EXERCISE PROMPT.
From the line below that contains "At the r2SCAN" to the line that contains "When the (0001)", repeat every line exactly, both ends included, and nothing else.

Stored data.
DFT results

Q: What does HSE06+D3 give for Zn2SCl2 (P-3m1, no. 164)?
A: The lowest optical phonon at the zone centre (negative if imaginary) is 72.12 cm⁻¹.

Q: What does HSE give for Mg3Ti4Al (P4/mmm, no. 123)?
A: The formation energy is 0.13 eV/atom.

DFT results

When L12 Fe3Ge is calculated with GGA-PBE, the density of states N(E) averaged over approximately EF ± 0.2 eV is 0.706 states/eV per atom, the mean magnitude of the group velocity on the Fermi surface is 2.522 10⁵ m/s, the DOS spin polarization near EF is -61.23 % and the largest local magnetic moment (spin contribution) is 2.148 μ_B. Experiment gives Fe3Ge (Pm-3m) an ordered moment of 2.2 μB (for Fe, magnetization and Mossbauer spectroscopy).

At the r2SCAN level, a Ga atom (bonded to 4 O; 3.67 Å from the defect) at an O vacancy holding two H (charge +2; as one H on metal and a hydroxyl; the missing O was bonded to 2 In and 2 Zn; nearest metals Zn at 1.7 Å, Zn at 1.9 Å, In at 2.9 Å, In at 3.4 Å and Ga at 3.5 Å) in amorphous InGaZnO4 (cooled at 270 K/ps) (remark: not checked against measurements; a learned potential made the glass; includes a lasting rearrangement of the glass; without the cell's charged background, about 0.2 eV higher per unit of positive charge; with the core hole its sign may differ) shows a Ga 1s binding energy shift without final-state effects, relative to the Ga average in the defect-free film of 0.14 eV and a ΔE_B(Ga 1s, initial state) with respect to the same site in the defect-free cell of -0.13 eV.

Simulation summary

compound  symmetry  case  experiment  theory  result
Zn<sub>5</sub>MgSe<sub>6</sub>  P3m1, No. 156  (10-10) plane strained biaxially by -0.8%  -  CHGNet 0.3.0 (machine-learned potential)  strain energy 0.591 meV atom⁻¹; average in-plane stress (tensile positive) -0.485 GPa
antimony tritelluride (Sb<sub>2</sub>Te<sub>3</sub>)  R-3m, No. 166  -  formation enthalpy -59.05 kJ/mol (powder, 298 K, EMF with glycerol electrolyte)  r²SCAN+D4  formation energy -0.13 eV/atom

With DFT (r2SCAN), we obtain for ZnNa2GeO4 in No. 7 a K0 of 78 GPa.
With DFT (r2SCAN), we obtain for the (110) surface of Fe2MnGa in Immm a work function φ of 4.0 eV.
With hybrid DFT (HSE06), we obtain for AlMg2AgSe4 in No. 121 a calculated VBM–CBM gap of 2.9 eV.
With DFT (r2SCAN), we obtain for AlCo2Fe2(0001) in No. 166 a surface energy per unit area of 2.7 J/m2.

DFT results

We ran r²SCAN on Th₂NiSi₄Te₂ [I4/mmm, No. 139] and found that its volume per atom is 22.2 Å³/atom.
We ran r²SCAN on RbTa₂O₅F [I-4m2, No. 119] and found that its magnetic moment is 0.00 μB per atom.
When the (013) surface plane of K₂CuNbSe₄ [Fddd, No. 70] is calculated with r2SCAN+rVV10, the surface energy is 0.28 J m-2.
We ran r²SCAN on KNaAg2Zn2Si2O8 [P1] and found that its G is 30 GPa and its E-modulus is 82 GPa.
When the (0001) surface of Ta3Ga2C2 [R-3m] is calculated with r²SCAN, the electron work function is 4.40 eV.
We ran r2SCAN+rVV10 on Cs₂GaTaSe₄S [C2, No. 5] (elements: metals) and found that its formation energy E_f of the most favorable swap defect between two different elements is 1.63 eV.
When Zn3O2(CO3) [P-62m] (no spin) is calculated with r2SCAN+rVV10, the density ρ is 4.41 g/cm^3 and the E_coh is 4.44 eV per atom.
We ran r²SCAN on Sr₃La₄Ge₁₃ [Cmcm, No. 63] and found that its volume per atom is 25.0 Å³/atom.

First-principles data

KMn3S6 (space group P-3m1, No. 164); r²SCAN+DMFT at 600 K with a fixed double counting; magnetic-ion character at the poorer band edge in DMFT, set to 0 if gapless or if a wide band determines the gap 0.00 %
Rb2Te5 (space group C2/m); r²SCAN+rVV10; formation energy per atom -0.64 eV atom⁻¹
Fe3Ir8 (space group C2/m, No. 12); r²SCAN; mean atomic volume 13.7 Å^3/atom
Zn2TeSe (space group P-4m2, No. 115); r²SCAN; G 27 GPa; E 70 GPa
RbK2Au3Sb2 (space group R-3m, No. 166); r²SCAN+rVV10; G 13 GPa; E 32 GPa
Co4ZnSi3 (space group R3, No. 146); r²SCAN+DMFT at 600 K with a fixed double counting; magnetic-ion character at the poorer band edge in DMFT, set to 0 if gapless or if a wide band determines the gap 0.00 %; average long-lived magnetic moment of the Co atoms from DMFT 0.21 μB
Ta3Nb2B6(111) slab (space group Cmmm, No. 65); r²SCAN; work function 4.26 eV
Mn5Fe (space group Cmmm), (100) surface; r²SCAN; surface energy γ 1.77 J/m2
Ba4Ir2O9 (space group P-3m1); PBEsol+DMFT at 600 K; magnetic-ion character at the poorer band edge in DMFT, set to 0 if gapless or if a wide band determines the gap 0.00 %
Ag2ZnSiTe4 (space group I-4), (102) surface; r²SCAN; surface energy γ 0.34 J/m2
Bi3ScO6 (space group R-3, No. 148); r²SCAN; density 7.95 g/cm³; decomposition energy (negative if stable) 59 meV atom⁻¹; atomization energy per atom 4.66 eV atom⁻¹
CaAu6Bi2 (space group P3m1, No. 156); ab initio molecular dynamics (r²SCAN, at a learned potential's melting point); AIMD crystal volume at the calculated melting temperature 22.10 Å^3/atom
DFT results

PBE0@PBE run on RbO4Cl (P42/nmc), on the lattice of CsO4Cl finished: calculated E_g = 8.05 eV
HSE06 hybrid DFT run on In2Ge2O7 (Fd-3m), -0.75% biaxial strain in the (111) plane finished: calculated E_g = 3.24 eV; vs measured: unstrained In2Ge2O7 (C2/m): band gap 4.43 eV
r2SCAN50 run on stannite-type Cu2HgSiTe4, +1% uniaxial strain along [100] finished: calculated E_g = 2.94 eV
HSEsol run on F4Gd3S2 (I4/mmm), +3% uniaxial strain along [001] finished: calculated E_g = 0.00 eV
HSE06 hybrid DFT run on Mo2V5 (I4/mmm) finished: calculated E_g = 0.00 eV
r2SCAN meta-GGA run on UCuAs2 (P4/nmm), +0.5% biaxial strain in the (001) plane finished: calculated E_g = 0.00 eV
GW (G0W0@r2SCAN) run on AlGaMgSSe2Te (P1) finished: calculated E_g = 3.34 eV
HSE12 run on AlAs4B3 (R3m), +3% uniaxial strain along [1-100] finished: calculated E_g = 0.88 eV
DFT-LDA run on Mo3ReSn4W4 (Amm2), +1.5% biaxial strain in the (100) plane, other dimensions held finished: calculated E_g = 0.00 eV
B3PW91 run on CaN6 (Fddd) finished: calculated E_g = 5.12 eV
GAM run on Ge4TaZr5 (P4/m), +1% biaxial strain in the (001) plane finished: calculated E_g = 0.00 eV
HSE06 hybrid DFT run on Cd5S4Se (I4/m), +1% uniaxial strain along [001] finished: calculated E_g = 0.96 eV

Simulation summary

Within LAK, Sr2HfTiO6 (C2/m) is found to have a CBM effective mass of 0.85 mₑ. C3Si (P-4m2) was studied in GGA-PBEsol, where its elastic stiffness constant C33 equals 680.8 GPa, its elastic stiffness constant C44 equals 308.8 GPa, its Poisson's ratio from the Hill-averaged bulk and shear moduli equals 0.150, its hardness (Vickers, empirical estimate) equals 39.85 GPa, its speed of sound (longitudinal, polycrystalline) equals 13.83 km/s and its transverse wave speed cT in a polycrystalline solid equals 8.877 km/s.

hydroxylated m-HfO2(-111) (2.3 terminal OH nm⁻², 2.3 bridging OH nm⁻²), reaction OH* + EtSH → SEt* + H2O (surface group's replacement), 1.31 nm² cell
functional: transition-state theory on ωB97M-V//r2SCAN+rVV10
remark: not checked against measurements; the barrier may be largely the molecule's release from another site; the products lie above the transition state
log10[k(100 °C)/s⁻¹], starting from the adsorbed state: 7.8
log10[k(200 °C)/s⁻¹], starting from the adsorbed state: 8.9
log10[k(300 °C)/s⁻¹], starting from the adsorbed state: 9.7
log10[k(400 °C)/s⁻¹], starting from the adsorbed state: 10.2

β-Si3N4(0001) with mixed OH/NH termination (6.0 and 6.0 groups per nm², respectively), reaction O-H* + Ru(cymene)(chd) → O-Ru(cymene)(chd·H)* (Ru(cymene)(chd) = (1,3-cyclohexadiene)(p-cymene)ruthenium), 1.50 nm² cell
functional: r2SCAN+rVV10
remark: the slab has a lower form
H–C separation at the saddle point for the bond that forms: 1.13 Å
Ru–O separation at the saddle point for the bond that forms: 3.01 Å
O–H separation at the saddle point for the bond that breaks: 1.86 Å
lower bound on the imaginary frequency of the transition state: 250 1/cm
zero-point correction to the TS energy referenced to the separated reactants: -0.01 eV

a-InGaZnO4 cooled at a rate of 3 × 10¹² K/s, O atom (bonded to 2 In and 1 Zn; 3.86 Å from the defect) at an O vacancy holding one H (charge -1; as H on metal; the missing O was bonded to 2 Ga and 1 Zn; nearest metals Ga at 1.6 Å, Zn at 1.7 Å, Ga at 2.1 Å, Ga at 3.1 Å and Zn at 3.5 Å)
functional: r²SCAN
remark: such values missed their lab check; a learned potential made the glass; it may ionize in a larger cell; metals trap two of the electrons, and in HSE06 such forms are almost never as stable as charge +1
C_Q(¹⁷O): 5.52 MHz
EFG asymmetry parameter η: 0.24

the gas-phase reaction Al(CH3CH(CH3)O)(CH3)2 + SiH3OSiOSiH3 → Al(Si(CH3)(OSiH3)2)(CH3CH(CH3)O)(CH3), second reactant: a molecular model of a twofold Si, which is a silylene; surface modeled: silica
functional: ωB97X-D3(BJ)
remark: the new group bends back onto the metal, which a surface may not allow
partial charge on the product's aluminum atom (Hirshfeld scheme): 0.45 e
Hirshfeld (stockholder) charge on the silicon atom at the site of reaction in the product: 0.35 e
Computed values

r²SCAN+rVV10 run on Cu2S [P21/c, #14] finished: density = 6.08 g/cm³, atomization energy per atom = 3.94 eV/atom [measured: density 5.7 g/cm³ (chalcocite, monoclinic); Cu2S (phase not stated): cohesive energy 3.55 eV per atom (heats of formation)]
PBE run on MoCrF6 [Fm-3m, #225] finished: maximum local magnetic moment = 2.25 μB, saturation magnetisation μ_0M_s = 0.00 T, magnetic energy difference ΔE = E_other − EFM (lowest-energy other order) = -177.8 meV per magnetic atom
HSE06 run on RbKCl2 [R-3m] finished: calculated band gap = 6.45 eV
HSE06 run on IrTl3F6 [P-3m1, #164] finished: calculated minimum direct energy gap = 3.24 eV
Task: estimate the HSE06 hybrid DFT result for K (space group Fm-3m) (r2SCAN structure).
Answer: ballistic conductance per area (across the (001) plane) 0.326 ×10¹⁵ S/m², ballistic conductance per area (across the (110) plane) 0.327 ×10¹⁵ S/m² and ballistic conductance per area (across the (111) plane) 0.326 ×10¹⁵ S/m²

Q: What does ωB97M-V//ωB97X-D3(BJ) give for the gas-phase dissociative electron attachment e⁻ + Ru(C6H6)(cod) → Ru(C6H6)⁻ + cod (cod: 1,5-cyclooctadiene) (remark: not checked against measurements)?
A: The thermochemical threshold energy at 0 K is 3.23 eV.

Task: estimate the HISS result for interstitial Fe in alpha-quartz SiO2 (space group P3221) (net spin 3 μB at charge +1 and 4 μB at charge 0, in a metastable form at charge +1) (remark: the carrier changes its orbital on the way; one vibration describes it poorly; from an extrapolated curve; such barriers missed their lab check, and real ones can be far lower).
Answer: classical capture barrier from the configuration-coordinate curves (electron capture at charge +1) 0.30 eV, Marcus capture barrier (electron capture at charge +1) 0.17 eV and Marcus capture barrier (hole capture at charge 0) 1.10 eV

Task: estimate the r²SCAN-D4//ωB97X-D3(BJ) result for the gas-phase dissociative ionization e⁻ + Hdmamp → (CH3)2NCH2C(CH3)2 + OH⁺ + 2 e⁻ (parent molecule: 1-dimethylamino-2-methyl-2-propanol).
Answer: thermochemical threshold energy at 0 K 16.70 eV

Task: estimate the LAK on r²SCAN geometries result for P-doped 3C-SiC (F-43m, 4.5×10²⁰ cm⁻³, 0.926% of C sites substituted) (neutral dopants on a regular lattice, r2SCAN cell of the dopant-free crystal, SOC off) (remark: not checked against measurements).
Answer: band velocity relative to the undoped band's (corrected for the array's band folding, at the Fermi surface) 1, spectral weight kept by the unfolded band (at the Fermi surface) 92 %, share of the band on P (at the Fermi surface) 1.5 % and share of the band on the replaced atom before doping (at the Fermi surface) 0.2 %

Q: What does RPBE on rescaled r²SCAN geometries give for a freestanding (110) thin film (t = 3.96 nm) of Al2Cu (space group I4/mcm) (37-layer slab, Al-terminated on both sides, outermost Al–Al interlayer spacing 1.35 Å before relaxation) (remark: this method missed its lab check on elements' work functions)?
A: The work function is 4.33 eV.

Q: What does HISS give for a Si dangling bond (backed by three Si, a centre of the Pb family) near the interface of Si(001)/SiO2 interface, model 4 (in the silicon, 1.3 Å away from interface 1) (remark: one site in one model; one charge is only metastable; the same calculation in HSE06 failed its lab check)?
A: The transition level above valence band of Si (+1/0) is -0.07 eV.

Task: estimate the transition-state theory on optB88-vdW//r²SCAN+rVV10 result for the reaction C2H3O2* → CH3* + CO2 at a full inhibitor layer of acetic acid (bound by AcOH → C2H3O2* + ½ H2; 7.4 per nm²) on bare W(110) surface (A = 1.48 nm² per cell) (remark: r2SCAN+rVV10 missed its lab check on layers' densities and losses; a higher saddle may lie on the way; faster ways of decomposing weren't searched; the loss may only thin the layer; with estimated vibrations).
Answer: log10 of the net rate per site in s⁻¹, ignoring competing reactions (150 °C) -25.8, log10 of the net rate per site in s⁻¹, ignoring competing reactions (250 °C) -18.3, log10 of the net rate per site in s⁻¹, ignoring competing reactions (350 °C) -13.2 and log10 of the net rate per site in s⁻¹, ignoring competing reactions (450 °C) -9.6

ANSWER TO THIS EXERCISE.
At the r2SCAN level, a Ga atom (bonded to 4 O; 3.67 Å from the defect) at an O vacancy holding two H (charge +2; as one H on metal and a hydroxyl; the missing O was bonded to 2 In and 2 Zn; nearest metals Zn at 1.7 Å, Zn at 1.9 Å, In at 2.9 Å, In at 3.4 Å and Ga at 3.5 Å) in amorphous InGaZnO4 (cooled at 270 K/ps) (remark: not checked against measurements; a learned potential made the glass; includes a lasting rearrangement of the glass; without the cell's charged background, about 0.2 eV higher per unit of positive charge; with the core hole its sign may differ) shows a Ga 1s binding energy shift without final-state effects, relative to the Ga average in the defect-free film of 0.14 eV and a ΔE_B(Ga 1s, initial state) with respect to the same site in the defect-free cell of -0.13 eV.

Simulation summary

compound  symmetry  case  experiment  theory  result
Zn<sub>5</sub>MgSe<sub>6</sub>  P3m1, No. 156  (10-10) plane strained biaxially by -0.8%  -  CHGNet 0.3.0 (machine-learned potential)  strain energy 0.591 meV atom⁻¹; average in-plane stress (tensile positive) -0.485 GPa
antimony tritelluride (Sb<sub>2</sub>Te<sub>3</sub>)  R-3m, No. 166  -  formation enthalpy -59.05 kJ/mol (powder, 298 K, EMF with glycerol electrolyte)  r²SCAN+D4  formation energy -0.13 eV/atom

With DFT (r2SCAN), we obtain for ZnNa2GeO4 in No. 7 a K0 of 78 GPa.
With DFT (r2SCAN), we obtain for the (110) surface of Fe2MnGa in Immm a work function φ of 4.0 eV.
With hybrid DFT (HSE06), we obtain for AlMg2AgSe4 in No. 121 a calculated VBM–CBM gap of 2.9 eV.
With DFT (r2SCAN), we obtain for AlCo2Fe2(0001) in No. 166 a surface energy per unit area of 2.7 J/m2.

DFT results

We ran r²SCAN on Th₂NiSi₄Te₂ [I4/mmm, No. 139] and found that its volume per atom is 22.2 Å³/atom.
We ran r²SCAN on RbTa₂O₅F [I-4m2, No. 119] and found that its magnetic moment is 0.00 μB per atom.
When the (013) surface plane of K₂CuNbSe₄ [Fddd, No. 70] is calculated with r2SCAN+rVV10, the surface energy is 0.28 J m-2.
We ran r²SCAN on KNaAg2Zn2Si2O8 [P1] and found that its G is 30 GPa and its E-modulus is 82 GPa.
When the (0001) surface of Ta3Ga2C2 [R-3m] is calculated with r²SCAN, the electron work function is 4.40 eV.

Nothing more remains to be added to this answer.